- REQUIRED ACTION:
Only some lines are wanted. Transcribe, exactly, the lines below from the line with "At the r²SCANh" up to and including the line with "At the HSE level, YGaO3".

(Collected data)
______
Calculated properties

According to GGA-PBEsol, Y5RuAl4 (space group P4/mmm) (on the lattice of Sc5RuAl4) has an electronic density of states near the Fermi level (within about 0.2 eV) of 0.276 states/eV per atom.

At the HSE level, PdCo2FeN (space group P4/mmm) shows an average volume per atom of 12 A^3/atom.

At the PET-OMAD-S (machine-learned potential) level, AlAg2Na2 (space group Immm) shows an E_form of 0.0 eV/atom.

At the LDA level, B2 VRu (space group Pm-3m) (-1.5% biaxial strain in the (110) plane) shows an average volume per atom of 13 A^3/atom. In experiments on unstrained VRu (Pm-3m), the volume is 13.37 Å³/atom (diffraction).

According to MACE-MPA-0 (machine-learned potential), AgCo2Ru (space group P3m1) (remark: without LO-TO splitting) has a highest optical phonon frequency at Γ of 217 cm⁻¹.

At the GFN1-xTB (tight binding) level, ordered AlP0.8Sb0.2 (space group I-4) shows an elastic stiffness constant C44 of 44.43 GPa, a Poisson's ratio νH in the Hill approximation of 0.287, an empirically estimated Vickers hardness of 5.122 GPa, a longitudinal sound velocity vl (polycrystalline) of 6.268 km s⁻¹, a transverse elastic wave velocity in the polycrystal of 3.425 km s⁻¹ and a Debye characteristic temperature from elastic data of 406.7 K.

At the r²SCAN level, Pb4CdS5 (space group I4) shows an average electron effective mass of 0.23 m_e.

According to r²SCAN+D3(BJ), ordered BeTe0.75Se0.25 (space group Amm2) has an average volume per atom of 22 A^3/atom.

According to HSE, AgCuSn (space group I4mm) has an average volume per atom of 18 A^3/atom.

At the HSE level, ordered LaLuS2Te0.5Se0.5 (space group C2) shows a density of 5.172 g cm⁻³, an average nearest-neighbor distance ⟨dNN⟩ of 2.764 Å, a lattice parameter along the a axis of 6.840 Å, a b lattice parameter of 13.60 Å, a cell length c of 6.841 Å and a conventional unit-cell parameter β of 103.8 degrees.

According to HSE, Cd4SSe3 (space group Pmmm) (remark: doubtful) has a computed band gap Eg of 0.5 eV.

At the optB88-vdW level, ordered Hf0.5Ti0.5SeTe (space group P-3m1) (+1.5% [11-20] uniaxial strain) shows an average volume per atom of 27 A^3/atom.

At the HSE level, GaSe (space group Fm-3m) shows an E_form of -0.4 eV/atom. Measurements on GaSe (phase not stated) find a formation enthalpy of -161.2 kJ/mol.

According to GGA-PBEsol, CdHg2S2Se (space group Cmc21) has a lowest optical-branch frequency at the BZ center (negative for an imaginary mode) of 25.23 cm⁻¹.

According to r²SCAN+SOC, ZnZr3 (space group P63/mmc) (on the lattice of MgZr3) (remark: doubtful: the average over energy may be far from the value at the Fermi level itself, and can even change the other way) has an electronic density of states near the Fermi level (within about 0.2 eV) of 1.302 states/eV per atom.

According to GGA-PBEsol, HfGeSe (space group P4/nmm) (remark: without LO-TO splitting) has a highest optical phonon frequency at Γ of 220 cm⁻¹.

At the r²SCAN level, AuIn3Sb4 (space group I-42m) shows an average volume per atom of 34 A^3/atom.

According to GGA-PBEsol, In2HgCu2Se3S2 (space group Cm) has a GH of 21.63 GPa, a polycrystalline Young's modulus (Hill) of 58.37 GPa, a maximum phonon frequency at Γ (simulation cell) of 312.3 cm⁻¹, a ΔH_mix relative to Cu2HgIn2S5 (Cm) and Cu2HgIn2Se5 (Cm) of 0.187 meV/atom, a Poisson's ratio νH in the Hill approximation of 0.349 and a longitudinal sound velocity vl (polycrystalline) of 3.922 km s⁻¹.

At the r²SCAN level, AgSnSb2 (space group Cmmm) shows an E_form of 0.1 eV/atom.

According to GGA-PBEsol, HgAg2GeTeS3 (space group Cm) has an E_form of -0.2 eV/atom.

According to GGA-PBEsol, NaYO2 (space group C2/m) (remark: doubtful: it relaxed to a cell whose proportions differ from the given one's by over 8%) has a computed Eg^dir of 4.376 eV.

According to GGA-PBEsol, chalcopyrite NaPN2 (space group I-42d) has a computed Eg^dir of 4.800 eV.

At the r²SCANh level, CaHgBr2 (space group R-3m) shows a computed band gap Eg of 4.1 eV.

At the PET-OMAD-S (machine-learned potential) level, ordered MoGe0.5Si1.5 (space group P4/mmm) shows an elastic stiffness constant C44 of 151.1 GPa, a Poisson's ratio νH in the Hill approximation of 0.193, a longitudinal sound velocity vl (polycrystalline) of 7.478 km s⁻¹, a transverse elastic wave velocity in the polycrystal of 4.614 km s⁻¹ and a Debye characteristic temperature from elastic data of 634.1 K.

At the HSE level, W2TaZrSi2 (space group Fmm2) shows an E_form of -0.4 eV/atom.

At the PET-OMat-S+D3(BJ) (machine-learned potential) level, Cd2Cl3Br (space group Pmm2) shows a lowest optical-branch frequency at the BZ center (negative for an imaginary mode) of 37.79 cm⁻¹.

At the HSE level, YGaO3 (space group R32) shows an average electron effective mass of 0.37 m_e.

At the HSE level, rock-salt ScSe ((001)-plane biaxial strain: +1%) shows a computed band gap Eg of 0.0 eV.

According to AK13, Rb2BaMgSb2 (space group P-4m2) has a mean high-frequency relative permittivity of 5.572 and a long-wavelength index of refraction (isotropic average) of 2.361.

At the PET-OMat-S (machine-learned potential) level, HgRb2GeSe4 (space group I-42m) shows a lowest optical-branch frequency at the BZ center (negative for an imaginary mode) of 35.57 cm⁻¹.

According to rMS-RPBEl, Ni2Au4Ti2B (space group I4/mmm) has a net magnetic moment μ of 0.4 Bohr magnetons per atom.

According to r²SCAN, ordered In1.5Al0.5S3 (space group R3) has an average electron effective mass of 0.13 m_e.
At the WC level, ordered CdSe$_{0.5}$Te$_{0.5}$ in P4/nmm, No. 129 shows a density of states within about 0.2 eV of the Fermi energy of 0.329 states/eV per atom. According to HSE06, Zr$_{2}$InMg in P4/mmm, No. 123 (on the lattice of Zr2InAl) has a density of states within about 0.2 eV of the Fermi energy of 0.721 states/eV per atom and a ⟨v$_{F}$⟩ of 3.820 10⁵ m/s. According to r²SCAN+D3(BJ)-ATM, beta-lithium aluminide in Fd$\bar{3}$m, No. 227 (+0.75% biaxial strain in the (110) plane) has a density of states within about 0.2 eV of the Fermi energy of 0.153 states/eV per atom, a ⟨v$_{F}$⟩ of 5.258 10⁵ m/s, a direction-averaged ω$_{p}$ of 2.590 eV, a (ρλ)_avg over directions of 41.91 10⁻¹⁶ Ω m², an E(ε) − E(0) of 0.731 meV/atom and a mean in-plane stress σ$_{∥}$ (positive = tensile) of 0.982 GPa. According to HSEsol+SOC, ZrAuCu2 in Pmm2 has a density of states within about 0.2 eV of the Fermi energy of 0.448 states/eV per atom and a ⟨v$_{F}$⟩ of 5.461 10⁵ m/s. At the r²SCAN-L level, MgScAu2Si2 in P-6m2 shows a density of states within about 0.2 eV of the Fermi energy of 0.337 states/eV per atom. At the r2SCAN level, SrLaPd$_{2}$ in P4/mmm, No. 123 shows a density of states within about 0.2 eV of the Fermi energy of 0.485 states/eV per atom, a direction-averaged ω$_{p}$ of 4.327 eV, an intraband plasma frequency ω$_{p}$ (E ∥ ab) of 4.393 eV, a bare c-axis plasma frequency ω$_{p}$,c of 4.192 eV, a (ρλ)_avg over directions of 17.35 10⁻¹⁶ Ω m² and an in-plane ρ$_{0}$ × λ (⊥ c) of 17.45 10⁻¹⁶ Ω m². At the vdW-DF3-opt1 level, AuBiOTe in Cmme, No. 67 (at 4.5 GPa) shows a density of states within about 0.2 eV of the Fermi energy of 0.019 states/eV per atom. At the SG4 level, ordered Ba$_{0.5}$Sr$_{0.5}$ in Cmmm, No. 65 shows a density of states within about 0.2 eV of the Fermi energy of 1.130 states/eV per atom, a ⟨v$_{F}$⟩ of 3.138 10⁵ m/s, a direction-averaged ω$_{p}$ of 2.577 eV and a (ρλ)_avg over directions of 28.82 10⁻¹⁶ Ω m². At the PBEsol level, Ga2Sb in P63/mmc (+2.4% uniaxial strain along [0001], other dimensions held) shows a density of states within about 0.2 eV of the Fermi energy of 0.400 states/eV per atom and a σ (uniaxial, tension positive) of 1.913 GPa. According to r2SCAN, full-Heusler FeCo$_{2}$Sn has a density of states within about 0.2 eV of the Fermi energy of 0.145 states/eV per atom, a spin polarisation in the vicinity of the Fermi level of 97.76 % and a largest single-site spin moment (m$_{max}$) of 3.206 Bohr magnetons. At the r2SCAN level, Z-phase TaCrN in P4/nmm (-1.5% biaxial strain in the (001) plane) shows a density of states within about 0.2 eV of the Fermi energy of 0.324 states/eV per atom, an E(ε) − E(0) of 13.32 meV/atom and a mean in-plane stress σ$_{∥}$ (positive = tensile) of -13.20 GPa. According to optB88-vdW, ScTiAg$_{4}$Al$_{2}$ in P4/mmm, No. 123 has a density of states within about 0.2 eV of the Fermi energy of 0.361 states/eV per atom. At the MS-PBEl level, Mg$_{2}$RuGa$_{3}$ in R$\bar{3}$m, No. 166 (-3% biaxial strain in the (0001) plane) shows a density of states within about 0.2 eV of the Fermi energy of 0.343 states/eV per atom, an E(ε) − E(0) of 22.41 meV/atom and a mean in-plane stress σ$_{∥}$ (positive = tensile) of -7.691 GPa. According to rMS-RPBEl, MgLuZn in P-62m has a density of states within about 0.2 eV of the Fermi energy of 0.637 states/eV per atom. At the WC level, TiVN in P3m1, No. 156 shows a density of states within about 0.2 eV of the Fermi energy of 0.417 states/eV per atom and a ⟨v$_{F}$⟩ of 2.178 10⁵ m/s. At the r2SCAN level, SrAuIn$_{2}$Ge in I4mm, No. 107 shows a density of states within about 0.2 eV of the Fermi energy of 0.232 states/eV per atom. At the MS-PBEl level, SrAu$_{2}$ in Fd$\bar{3}$m, No. 227 shows a density of states within about 0.2 eV of the Fermi energy of 0.633 states/eV per atom. According to r2SCAN, CaScB$_{4}$ in P6/mmm, No. 191 has a density of states within about 0.2 eV of the Fermi energy of 0.194 states/eV per atom, a direction-averaged ω$_{p}$ of 3.945 eV, an intraband plasma frequency ω$_{p}$ (E ∥ ab) of 4.739 eV, a bare c-axis plasma frequency ω$_{p}$,c of 1.330 eV, a (ρλ)_avg over directions of 19.72 10⁻¹⁶ Ω m² and an in-plane ρ$_{0}$ × λ (⊥ c) of 13.75 10⁻¹⁶ Ω m². At the HSE06 level, Sn$_{2}$Cd$_{2}$SeTe$_{3}$ in R3m, No. 160 (on the lattice of Sn2Ge2SeTe3) shows a density of states within about 0.2 eV of the Fermi energy of 0.130 states/eV per atom. According to r²SCAN+rVV10, RuNi in R$\bar{3}$m, No. 166 has a density of states within about 0.2 eV of the Fermi energy of 1.196 states/eV per atom and a ⟨v$_{F}$⟩ of 4.028 10⁵ m/s. According to LDA (VWN), MnSe$_{2}$ (manganese diselenide) in P$\bar{3}$m1, No. 164 (on the lattice of MnS2) has a density of states within about 0.2 eV of the Fermi energy of 0.647 states/eV per atom, a ⟨v$_{F}$⟩ of 3.318 10⁵ m/s, a spin polarisation in the vicinity of the Fermi level of -31.70 % and a largest single-site spin moment (m$_{max}$) of 2.286 Bohr magnetons. In the lab, unstrained MnSe2 (cubic, Pa-3) shows an ordered moment of 5 μB (for Mn, 4.2 K). At the WC level, Ba$_{2}$Mg$_{3}$Ge in R$\bar{3}$m, No. 166 shows a density of states within about 0.2 eV of the Fermi energy of 0.693 states/eV per atom. At the mBEEF level, TiPtRhZn in I$\bar{4}$m2, No. 119 shows a density of states within about 0.2 eV of the Fermi energy of 0.325 states/eV per atom and a ⟨v$_{F}$⟩ of 6.219 10⁵ m/s. At the PBEsol level, Au$_{2}$AgSn$_{2}$ in P$\bar{3}$m1, No. 164 (on the lattice of Pd2AgSn2) (remark: doubtful) shows a density of states within about 0.2 eV of the Fermi energy of 0.334 states/eV per atom.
______
- SOLUTION TO THE PROBLEM:
At the r²SCANh level, CaHgBr2 (space group R-3m) shows a computed band gap Eg of 4.1 eV.

At the PET-OMAD-S (machine-learned potential) level, ordered MoGe0.5Si1.5 (space group P4/mmm) shows an elastic stiffness constant C44 of 151.1 GPa, a Poisson's ratio νH in the Hill approximation of 0.193, a longitudinal sound velocity vl (polycrystalline) of 7.478 km s⁻¹, a transverse elastic wave velocity in the polycrystal of 4.614 km s⁻¹ and a Debye characteristic temperature from elastic data of 634.1 K.

At the HSE level, W2TaZrSi2 (space group Fmm2) shows an E_form of -0.4 eV/atom.

At the PET-OMat-S+D3(BJ) (machine-learned potential) level, Cd2Cl3Br (space group Pmm2) shows a lowest optical-branch frequency at the BZ center (negative for an imaginary mode) of 37.79 cm⁻¹.

At the HSE level, YGaO3 (space group R32) shows an average electron effective mass of 0.37 m_e.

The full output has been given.